# TASK GOAL
Lift out each line of the data that holds "film".
::: ENTRIES SUPPLIED
compound & space group & case & method & calculated smallest direct gap [eV] & experimental value \\
\hline
tetragonal lead titanate & - & - & r2SCAN & 3.295 & - \\
orthorhombic boron nitride (BN) & No. 42 & at 3 gigapascals & HSE06 & 5.895 & BN (hexagonal (h-BN), P63/mmc): smallest direct gap = 6.4 eV (film, 300 K, photocurrent spectroscopy) \\
PbSb2Te4 & - & sheet & PBE & 1.067 & - \\
rhombohedral ordered Na0.5Li0.5BiO3 & No. 146 & - & r2SCAN & 0.911 & - \\
ordered W0.5Mo0.5O3 & - & ultrathin sheet & GLLB-SC & 3.643 & - \\
α-quartz GeO2 & P3121 & - & HSEsol & 5.098 & band gap = 6.6 eV (hexagonal, quartz type) \\
tetragonal CaTiO3 & I4/mcm & +0.75% uniaxial strain along [100] & r2SCAN & 2.676 & unstrained CaTiO3 (orthorhombic perovskite, Pnma): smallest direct gap = 3.5 eV (Gamma-Gamma, approximate) \\
tetragonal SrCaGaTaO6 & No. 82 & +1.2% equibiaxial strain in (001) & rev-vdW-DF2 & 4.248 & - \\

Computed values

We ran DFT-PBEsol on AsBi2S2 (No. 12) and found that its E_form is -0.24 eV per atom. We ran AM05 on ZrTa2Fe3 (P4/mmm) (+2.4% biaxial strain in the (001) plane) and found that its V/N is 14.6 Å3/atom. We ran DFT-PBEsol on Ba3Ni (No. 65) (remark: without LO-TO splitting) and found that its highest-frequency Γ mode without LO–TO splitting is 121 cm^-1. We ran DFT-PBEsol on delta-vanadyl phosphate (uniaxially strained by +1% along [001]) and found that its V/N is 13.1 Å3/atom. Measurements on unstrained VPO5 (Pnma) find a volume of 11.87 Å³/atom (diffraction). We ran SevenNet-l3i5 (machine-learned potential) on O4PbPt (No. 10) and found that its incompressibility is 84 GPa. When Pd5NiGe4 (Pm) (+0.75% uniaxial strain along [100]) is calculated with DFT-PBEsol, the V/N is 15.2 Å3/atom. We ran DFT-r2SCAN on AgYF4 (P4/mmm) (on the lattice of AgSbF4) and found that its absorption edge at α = 10 μm⁻¹ is 6.165 eV, its R(589 nm) is 5.316 %, its index of refraction at 589 nm is 1.599, its optical constant k at λ = 589 nm is 0.000, its index of refraction at 193 nm is 1.799 and its optical constant k at λ = 193 nm is 0.257. We ran DFT-PBEsol on Al9NiRu2Ti4 (No. 99) (+3% axial strain along [001] at fixed cross-section) and found that its near-Fermi-level density of states (DOS, window half-width ≈ 0.4 eV) is 0.708 states/eV per atom, its E(ε) − E(0) is 7.296 meV/atom and its uniaxial stress σ (positive in tension) is 5.363 GPa. When GeSi (No. 186) is calculated with DFT-PBEsol, the elastic stiffness coefficient c33 is 184.0 GPa, the elastic stiffness coefficient c44 is 47.83 GPa, the Poisson's ratio (Voigt–Reuss–Hill average) is 0.215, the Vickers hardness (empirical model) is 8.643 GPa, the longitudinal sound velocity v_l (polycrystalline) is 6.325 km s⁻¹ and the transverse wave speed c_T in a polycrystalline solid is 3.811 km s⁻¹. We ran DFT-PBEsol on Co8TaW3 (No. 115) and found that its near-Fermi-level density of states (DOS, window half-width ≈ 0.4 eV) is 1.534 states/eV per atom, its spin polarization near the Fermi level is -5.85 % and its largest local magnetic moment (spin contribution) is 0.207 μ_B. When Hg4SSe3 (No. 6) is calculated with PET-MAD-S 1.6+D3(BJ) (machine-learned potential), the V/N is 26.7 Å3/atom. When O9Pb3RuTiZr (No. 38) (biaxially strained by +2.4% in the (100) plane) is calculated with DFT-HSE06, the calculated E_gap is 0.00 eV. When Ti5VAlC3 (R3m) is calculated with DFT-PBEsol, the lattice parameter a is 3.004 Å, the c-axis lattice parameter is 48.43 Å, the mass density is 4.651 g/cc, the average nearest-neighbor distance is 2.232 Å, the minimum distance from Ti to its nearest neighbors is 2.046 Å and the longest Ti bond length in the first coordination shell is 2.167 Å. We ran WC on InO8P2Sb (No. 12) (remark: doubtful: it includes the strain energy of another functional's geometry) and found that its E_form is -1.76 eV per atom. We ran PET-OMAD-S (machine-learned potential) on AgZn5 (No. 123) and found that its V/N is 14.4 Å3/atom. We ran AM05 on BrFN2Sr4 (No. 166) (remark: doubtful) and found that its m_h* (harmonic average over directions) is 4.551 m_e.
We ran r2SCAN+rVV10 on trigonal Cs3LaBi2O6 (space group P-3m1, no. 164) and found that its CBM effective mass is 1.80 m0.

We ran r2SCAN+rVV10 on monoclinic KBeInF4 (space group P21/m, no. 11) and found that its CBM effective mass is 0.37 m0.

When piemontite (Ca2MnAl2Si3O12(OH)) is calculated with r2SCAN+U, the CBM effective mass is 14.00 m0.

When Cu10Zn4FeGe5S20 (space group C2) is calculated with DFT-r2SCAN, the CBM effective mass is 12.00 m0.

We ran r2SCAN+rVV10 on monoclinic C13H13CuN3O3 (space group P21, no. 4) and found that its CBM effective mass is 4.00 m0.

When hexagonal Ba5P3H (space group P63/mcm, no. 193) is calculated with r2SCAN+rVV10, the CBM effective mass is 0.55 m0.

When monoclinic C4H5LiO6 (space group P21, no. 4) is calculated with r2SCAN+rVV10, the CBM effective mass is 5.30 m0.

We ran DFT-r2SCAN on orthorhombic RbP4N7 (space group Pnma, no. 62) and found that its CBM effective mass is 0.88 m0.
With r2SCAN+rVV10, we obtain for one N2 molecule in amorphous ZrO2 (at one cell's lowest site, centred 2.01 Å from the nearest atom of the undisturbed glass, closest contact N to Zr 2.41 Å, at rest) (remark: a learned potential made the glass; for the intact gas, which may also react with the glass) a highest harmonic frequency of the guest (host atoms fixed) of 2440 cm⁻¹, a guest harm. vib. freq. (2nd highest, glass fixed) of 370 cm⁻¹, a 3rd largest harmonic wavenumber of the guest species with the host immobilized of 340 cm⁻¹, a 4th highest harmonic frequency from the guest-only partial Hessian of 300 cm⁻¹, a 5th highest harmonic frequency from the guest-only partial Hessian of 220 cm⁻¹ and a 6th highest harmonic frequency from the guest-only partial Hessian of 210 cm⁻¹. With HSE06, we obtain for Cl on O's site next to a vacancy of O in alpha-quartz GeO2 (P3121) (in the lowest form on its migration path) (remark: a rival form or path lies close; not checked against measurements) an Ω_rel for q = +1 with E_F at the valence-band maximum of -1.9 Å^3 and a relaxation volume in charge state +1 with the Fermi level at the conduction band minimum of 7.1 Å^3. With r2SCAN, we obtain for N on O's site in amorphous In-Ga-Zn oxide (In:Ga:Zn = 1:4:1) (at an O site originally bonded to Ga at 1.81 Å, Ga at 1.87 Å, Zn at 1.94 Å) (remark: a learned potential made the glass; not checked against measurements, and a related check on crystals missed; the RPA puts such levels lower in energy; one site in one model) a (+1/−1) thermodynamic transition level below the conduction band edge of 0.96 eV. Calculations on the reaction N-H* + Hf(OiPr)4 → N-Hf(OiPr)3* + iPrOH (Hf(OiPr)4 = tetraisopropoxohafnium) at a full inhibitor layer of acetic acid (bound by AcOH + NH2* → C2H3O2* + NH3; 4.3 per nm²), less one molecule per cell, on amorphous Si3N4 with 4.3 NH2 and 4.3 NH per nm² (1.16 nm² cell, gas at 10 Pa) with transition-state theory on rev-vdW-DF2//r2SCAN+rVV10 (remark: not checked against measurements; crowded by its periodic images; its edge-sharing tetrahedra may be unusually reactive; one patch of a glass that a learned potential made; the slab has a lower form; with estimated vibrations) yield an Arrhenius activation energy E_a with the adsorbed state as initial state, T = 250 °C of 1.17 eV and a log10[k(250 °C)/s⁻¹] for the adsorbed precursor state reacting of 1.8.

First-principles data

## Lu2Sc2S4Br3Cl (space group Fmm2, #42)
optB86b-vdW results
electron effective mass m*: 1.59 m_0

Simulation summary

| Compound | Space group | Case | Functional | Result |
|---|---|---|---|---|
| SrCaAu2 | Fm-3m | wavelength: 633, thickness: 10 | DFT (PBEsol) | CIELAB yellow-blue coordinate b* -8; C* (CIE L*C*h) 18; total solar absorptance of a smooth, flat surface 37 %; T_vis (daylight, 10 nm thick film) 57 %; hyperbolic bandwidth 0.00 eV; reflectivity difference ΔR between polarisations at λ = 633 nm 0 points |
| monoclinic ordered Ga0.8Al0.2Sb0.2P0.8 | Cm | - | an optimally tuned hybrid (PBE-based, with a spin-orbit correction) | calculated difference between the minimum direct gap and the fundamental gap with the optimally tuned hybrid functional 0.08 eV |
| cubic AlPdLi2 | F-43m | - | r²SCAN, from the optical spectrum | free-carrier plasma frequency ωp 7.63 eV |
| Na3Hg6Sn4F23 | Cm | - | an independent-particle absorption spectrum (r²SCAN, shifted to HSE06's gap) | birefringence at 589 nm 0.571; real refractive index (589 nm) 1.83; calculated offset of the absorption edge above Eg 0.18 eV |
| monoclinic Nb2Zr3Si3C | Pc | - | DFT (r2SCAN) | volume per atom 16 Å3/atom |
| TiMoSi4 | F222 | - | DFT (r2SCAN) | net magnetization 0.0 μB per atom |
| Ge4As2Te7 | R-3m | - | r²SCAN+rVV10 | hole effective mass in the heaviest direction 3.73 m₀; separation ΔE between the top valence band and the next lower band at the hole band edge 0.53 eV; minimum energy separation to the next conduction band for states near the CBM 0.00 eV; smallest energy separation to the next band among states near the valence band maximum 0.31 eV; averaged effective mass of the heavier carrier type (electron or hole) 0.16 m₀ |
| orthorhombic ordered SnSe0.5S0.5 | Pmn21 | - | DFT (r2SCAN) | electron effective mass 0.19 m₀ |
First-principles data

At the r²SCAN+rVV10 level, a surface O atom (bonded to 3 Hf; 1.8 Å below the surface's top heavy atom; one of 4 alike) of aminated monoclinic HfO2(001), with 3.8 bridging NH2 and 3.8 bridging OH per nm² (remark: the surface is metastable, as it has a lower form) shows a min. O-Hf bond distance of 2.05 Å and a max. O-Hf bond distance of 2.22 Å.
Calculated properties

We ran r²SCAN+rVV10 on ZrAg3TeI5 in Cm, no. 8 and found that its bulk modulus B_0 is 18 GPa.
When NbZrBa2O6 in Fm-3m, no. 225 is calculated with r²SCAN, the bulk modulus B_0 is 174 GPa.
When V3Ta2Si in P63/mmc, no. 194 is calculated with r²SCAN, the bulk modulus B_0 is 206 GPa.
When OsSiTe in P21/c, no. 14 is calculated with r²SCAN+rVV10, the bulk modulus B_0 is 157 GPa.
We ran r²SCAN+rVV10 on Ca3SrSb4S8F4 in P1, no. 1 and found that its bulk modulus B_0 is 36 GPa.
When TiMn3B4 in Pm is calculated with r²SCAN, the bulk modulus B_0 is 173 GPa.
When Ge5AsTe4 in I4/mmm is calculated with r²SCAN+rVV10, the bulk modulus B_0 is 49 GPa.
When ScLuGe2 in Pmmn, no. 59 is calculated with r²SCAN, the bulk modulus B_0 is 94 GPa.
When Mg2HgAs2 in I41/acd is calculated with r²SCAN, the bulk modulus B_0 is 52 GPa.
We ran r²SCAN on Be2Si8C9 in P3m1, no. 156 and found that its bulk modulus B_0 is 216 GPa.
We ran r²SCAN+U on VSm2O5 in Pnma, no. 62 and found that its bulk modulus B_0 is 135 GPa.
We ran r²SCAN+rVV10 on PdSiSe3 in C2/m and found that its bulk modulus B_0 is 26 GPa.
::::::
# EXPECTED ANSWER
orthorhombic boron nitride (BN) & No. 42 & at 3 gigapascals & HSE06 & 5.895 & BN (hexagonal (h-BN), P63/mmc): smallest direct gap = 6.4 eV (film, 300 K, photocurrent spectroscopy) \\
| SrCaAu2 | Fm-3m | wavelength: 633, thickness: 10 | DFT (PBEsol) | CIELAB yellow-blue coordinate b* -8; C* (CIE L*C*h) 18; total solar absorptance of a smooth, flat surface 37 %; T_vis (daylight, 10 nm thick film) 57 %; hyperbolic bandwidth 0.00 eV; reflectivity difference ΔR between polarisations at λ = 633 nm 0 points |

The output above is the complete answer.